There are some major enhancements this time around:

A full-blown editor
Note: This is in addition to the test-bed, which you can still use for basic testing.

1. There is now a full blown editor which you can access from a browser (firefox, IE have been tested with, Safari should work too). Using this you can create sahitya with nice formatting such as bold, italic, headings, colors etc. You can also copy and paste text from a web-page or from Word (although i have not tested copy/paste from Word that much). Once you have your text ready, you click one button and it will render the text in your favorite CM language.
2. You can switch to a printable view of the translation of any particular language and then print it (no "save" support yet)
3. There is support for "Variables" which allows you to specify certain terms (outside of the sahitya portions) that get translated differently for different languages so that it is appropriate for each. There is work to be done here in the sense that the "database" of known variables needs to grow. I have only a handful now. - but hopefully they allow you to get a feel for it. You can get information on how to use these Variables using the online help.

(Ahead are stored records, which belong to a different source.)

{"compound": "BaMgO2", "space_group": "Pnma", "system": "(001)-oriented surface, 6.0 Å thin film", "method": "vdW-DF", "ionization potential (IP) [eV]": 4.42}
{"compound": "CaCo2Si2N", "space_group": "I4/mmm", "system": "(100)-oriented surface, 5.5 Å thin film", "method": "r²SCAN", "E_surf [J m-2]": 2.04}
First-principles data

Formula & Symmetry & Case & observed & Method & Remark & Result \\
\hline
RbKBaSrCl6 & R3 & - & - & PET-OMAD-S+D3(BJ) (machine-learned potential) & - & volume 33.4 Å³/atom \\
TiV6Ga & Amm2 & - & - & DFT (PBEsol) & without LO-TO splitting & highest zone-center phonon 314 cm-1 \\
Ru2Al3 & P-3m1 & - & - & AM05 & - & density of states within about 0.2 eV of the Fermi level 0.372 states/eV per atom \\
LaRuIrGa2 & I-4m2 & - & - & PET-OMat-S (machine-learned potential) & - & lowest optical phonon at the zone centre (negative if imaginary) 86.36 cm⁻¹ \\
MgZn2O3 & Imm2 & - & MgZn2O3 (alloy, P63mc): band gap = 3.99 eV (film, optical transmission) & AM05 & - & computed band gap 1.50 eV \\
SrPdBr6 & R-3 & - & - & PET-MAD-S 1.6+D3(BJ) (machine-learned potential) & - & volume 29.7 Å³/atom \\
ScAsO3 & R3m & cell parameters taken from YAsO3 & - & r²SCAN+D3(BJ)-ATM & - & static dielectric constant 26.1 \\
rock-salt ZrN & Fm-3m & - & volume = 11.99 Å³/atom (diffraction) & r2SCAN meta-GGA & - & volume 12.1 Å³/atom \\
TiS2 & P42/mnm & pressurized to 6 GPa & TiS2 (P-3m1): band gap = 0.3 eV (give or take 0.1, an indirect gap, at an unstated temperature, by angle-resolved photoemission, on a nearly stoichiometric sample) & HISS & doubtful & computed band gap 0.48 eV \\
Ga3AlP2Sb2 & Cmm2 & +4.5% uniaxial strain along [001], other dimensions held & - & HSE06 hybrid DFT & - & mean distance to the nearest neighbour 2.506 Å; shortest distance from P to its first shell of neighbours 2.453 Å; longest distance from P to its first shell of neighbours 2.470 Å \\
Lu2NbVO8 & I-4 & - & - & DFT (PBEsol) & - & electron effective mass 2.78 m_e \\
GaPSSe3 & P1 & biaxially strained by +1% in the (001) plane & - & AM05 & - & computed band gap 1.66 eV \\
ScCo3B2 & P6/mmm & +2% uniaxial strain along [11-20] & - & r2SCAN meta-GGA & without LO-TO splitting & highest zone-center phonon 670 cm-1 \\
BaMg2As2 & P-3m1 & cell parameters taken from BaMg2P2 & - & DD-RSH-CAM & - & computed smallest direct gap 2.363 eV \\
B7N4Sb3 & I-4m2 & - & - & SCAN+rVV10 & - & density of states within about 0.4 eV of the Fermi level 0.186 states/eV per atom \\
N2Se3O & Cc & - & - & r²SCAN+D3(BJ) & without LO-TO splitting & highest zone-center phonon 855 cm-1 \\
Calculated properties

InBNSb (P3m1) / DFT-PBEsol / DOS within ~0.2 eV of E_F: 0.132 states/eV per atom
NiCu2Al3 (P4/mmm) / DFT-r2SCAN / DOS within ~0.2 eV of E_F: 0.204 states/eV per atom
ReMoS₂Se₂, 2D sheet, biaxial in-plane strain ε = +1.5% / DFT-r2SCAN / DOS within ~0.2 eV of E_F: 0.496 states/eV per atom
AlCuTi₂ (P4/mmm) / DFT-PBEsol / DOS within ~0.2 eV of E_F: 1.143 states/eV per atom / Fermi-surface average of v_F: 3.036 10⁵ m/s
Calculated properties

CuIn (P63/mmc), +3% uniaxial strain along [1-100] by DFT-HSE06 (remark: doubtful: the k-mesh, or the interpolation on it, may be too coarse) => energy relative to the unstrained cell 0.243 meV/atom, uniaxial stress, positive in tension -0.680 GPa
Sc3CoIn2 (P4/mmm), -1.2% biaxial strain in the (110) plane by DFT-r2SCAN (remark: doubtful) => density of states within about 0.2 eV of the Fermi level 0.326 states/eV per atom
SrPb2SnO (P4/mmm) by DFT-PBEsol => elastic constant C44 28.29 GPa, Poisson's ratio (Hill average) 0.272, longitudinal speed of sound in a polycrystal 3.404 km/s, transverse speed of sound in a polycrystal 1.907 km/s, elastic Debye temperature 216.2 K
HfTiMnAu (P4mm) by OFR2 => formation energy -0.38 eV/atom
1T-TaS2, +3.6% uniaxial strain along [11-20] by DFT (LDA) => volume 18.4 Å³/atom; vs experimental value: unstrained TaS2 (Fmm2): volume 35.06 Å³/atom (diffraction)
CuPd2In (Fm-3m) by r2SCAN+D3(BJ)-ATM => volume 15.1 Å³/atom
SiO2 (P21/c), +0.75% biaxial strain in the (100) plane by DFT-r2SCAN => lattice constant a 8.592 Å, lattice constant b 5.037 Å, lattice constant c 10.10 Å, density 2.250 g/cm³, mean distance to the nearest neighbour 1.612 Å, shortest distance from O to its first shell of neighbours 1.611 Å; vs experimental value: unstrained SiO2 (amorphous, fused quartz): density 2200 kg/m³ (298 K)
GeSe2 (P41212) by DFT (LDA) => volume 25.0 Å³/atom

Once you know how to use the editor, a nice way to test it is to go to one of the fine rasikas.org Wiki pages with krithi listing, just select the sahitya portion (including headings), and paste it to the editor. You then ask the editor to "convert suitable terms to variables" and it should do so for raga, composer, pallavi, language, anupallavi etc. Then you translate - you may have to adjust a few things as the input text may not conform to the scheme. This also allows you to see why using variables is very useful.

Note malayalam still needs work and has been disabled in the editor. Hopefully with jayaram's help, i can complete it in the next few weeks. You can still play with malayalam in the test bed page.

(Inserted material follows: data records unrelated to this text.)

Simulation summary

Ga₄AlBN₆ in R3, +1% uniaxial strain parallel to [0001] / DFT (PBEsol) / lowest optical phonon frequency at Γ (imaginary shown as negative): 159.3 1/cm / average high-frequency dielectric constant: 5.622 / static refractive index n(0) averaged over directions: 2.371 / refractive index difference n_e − n_o: 0.081
Re₃Si in Pm-3n / r2SCAN meta-GGA / lowest optical phonon frequency at Γ (imaginary shown as negative): -65.02 1/cm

Computed values

| Formula | Symmetry | Case | Method | Volume [Å^3/atom] | measured |
|---|---|---|---|---|---|
| trigonal Ga3Al3As5Sb | P3m1 | (0001) biaxial strain, ε = -2% | PET-OMat-S (machine-learned potential) | 23.9 | - |
| hexagonal WS2 | P6_3/mmc | uniaxially strained by +1.5% along [1-100] | PBE+D3(BJ) | 17.6 | unstrained WS2 (P63/mmc): volume = 17.68 Å³/atom (diffraction) |
| AlBN2 | P3m1 | -3% biaxial strain in the (0001) plane | PET-OMat-S (machine-learned potential) | 7.9 | - |
| LaHg2 | P6/mmm | - | r²SCAN | 26.7 | volume = 25.83 Å³/atom (diffraction) |
| monoclinic ordered Sn0.25Si0.75O2 | C2/m | (010) biaxial strain, ε = -2% | PET-OMat-S (machine-learned potential) | 8.8 | - |
| wurtzite GaN | P6_3mc | - | GGA-PBE | 11.9 | volume = 11.52 Å³/atom (diffraction) |
| orthorhombic Cs2S3 | Cmc2_1 | - | GGA-PBE | 34.9 | volume = 34.21 Å³/atom (diffraction) |
| rhombohedral Mg6ZnS7 | R-3m | - | PET-OMat-S+D3(BJ) (machine-learned potential) | 16.9 | - |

{"formula": "Ti4AsN3", "sg": "P63/mmc", "xc": "DFT-r2SCAN", "second-highest principal plasma energy divided by the highest": 0.96, "solar absorptance of a flat surface [%]": 34, "visible light transmittance of a film 10 nm thick [%]": 28, "plasmonic figure of merit −ε′/ε″ at 633 nm": 0.722, "power reflection coefficient at 633 nm [%]": 69, "variation of reflectance R with polarisation at 633 nm [points]": 5}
Calculated properties

rSCAN predicts that hexagonal ZnSe (+1.5% biaxial strain in the (0001) plane) has an energy relative to the unstrained cell of 3.731 meV/atom and a mean in-plane stress, positive in tension of 1.973 GPa.

PBE+D3(BJ) predicts that Li2InSb in P4/mmm (+0.8% biaxial strain in the (001) plane) (remark: doubtful: the k-mesh, or the interpolation on it, may be too coarse) has an energy relative to the unstrained cell of 0.643 meV/atom and a mean in-plane stress, positive in tension of 0.659 GPa.

PET-OMat-S (machine-learned potential) predicts that ferruccite (NaBF4) in Cmcm (+1% biaxial strain in the (001) plane) has an energy relative to the unstrained cell of 0.381 meV/atom and a mean in-plane stress, positive in tension of 0.471 GPa.

DFT-PBEsol gives Mg$_{2}$HgSeTe$_{2}$ in P3m1 (+2.4% biaxial strain in the (0001) plane) an energy relative to the unstrained cell of 7.938 meV/atom and a mean in-plane stress, positive in tension of 1.678 GPa.

DFT-PBEsol gives LiAgTa2O6 in R3 (-0.5% biaxial strain in the (0001) plane) an energy relative to the unstrained cell of 0.521 meV/atom and a mean in-plane stress, positive in tension of -1.131 GPa.

DFT-PBE gives SnCu$_{2}$Ag in Pm (+3.6% uniaxial strain along [001], other dimensions held) (remark: doubtful) an energy relative to the unstrained cell of 5.613 meV/atom.

PBE+D3 gives cubic CsCdCl3 in Pm-3m (+2% biaxial strain in the (001) plane) an energy relative to the unstrained cell of 4.832 meV/atom and a mean in-plane stress, positive in tension of 1.247 GPa.

MACE-MPA-0+D3(BJ) (machine-learned potential) gives MoSSe in P$\bar{3}$m1 (-4.5% biaxial strain in the (0001) plane) an energy relative to the unstrained cell of 77.47 meV/atom and a mean in-plane stress, positive in tension of -15.71 GPa.

DFT-PBE gives 24R-SiC in R3m (+1.2% biaxial strain in the (0001) plane) an energy relative to the unstrained cell of 5.237 meV/atom and a mean in-plane stress, positive in tension of 6.588 GPa.

DFT-r2SCAN predicts that LaKSiS$_{4}$ in P2$_{1}$/m (-1.5% uniaxial strain along [100]) has an energy relative to the unstrained cell of 0.849 meV/atom and a uniaxial stress, positive in tension of -0.644 GPa.

DFT-r2SCAN gives Sc$_{4}$YN$_{5}$ in C2/m (+2% biaxial strain in the (001) plane, other dimensions held) an energy relative to the unstrained cell of 13.35 meV/atom and a mean in-plane stress, positive in tension of 8.870 GPa.

PET-MAD-S 1.6 (machine-learned potential) gives CaPb2Zr3O9 in P4mm (-1.5% biaxial strain in the (001) plane, other dimensions held) an energy relative to the unstrained cell of 6.837 meV/atom and a mean in-plane stress, positive in tension of -5.215 GPa.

The editor will take a few seconds to load. Please bear with it. I think it gets faster on subsequent usages as browser starts to reuse previously downloaded content from the cache, but it isnt going to instantaneous. This is the price we pay for a richer interface. If you have a modem connection, it could be too slow - sorry! But with cable modem connection or faster, it loads fast enough to not be a detriment.

Description of scheme
I have also created web-pages that describe the scheme in detail including all the context specific rules. This includes a overview, plus an interactive legend/index table where you can view the entire "alphabet" of the scheme. It also describes the qualifier schemes for tamil. I would very much like interested people to go over this to make sure things make sense and add up. Any feedback is really appreciated.

Links
You can read information on the transliteration scheme at: http://arunk.freepgs.com/cmtranslit/cmt ... cheme.html . If you notice, the version of the scheme says "1.0 Beta" - that means everything is not cast in stone, and we can still iron out stuff before it "officially" becomes 1.0.
You can directly access the index/legend at: http://arunk.freepgs.com/cmtranslit/legend.html
You can use the editor at: http://arunk.freepgs.com/cmtranslit
You can continue to use the test bed at: http://arunk.freepgs.com/cmtranslit/cmt ... stbed.html (old link also still works)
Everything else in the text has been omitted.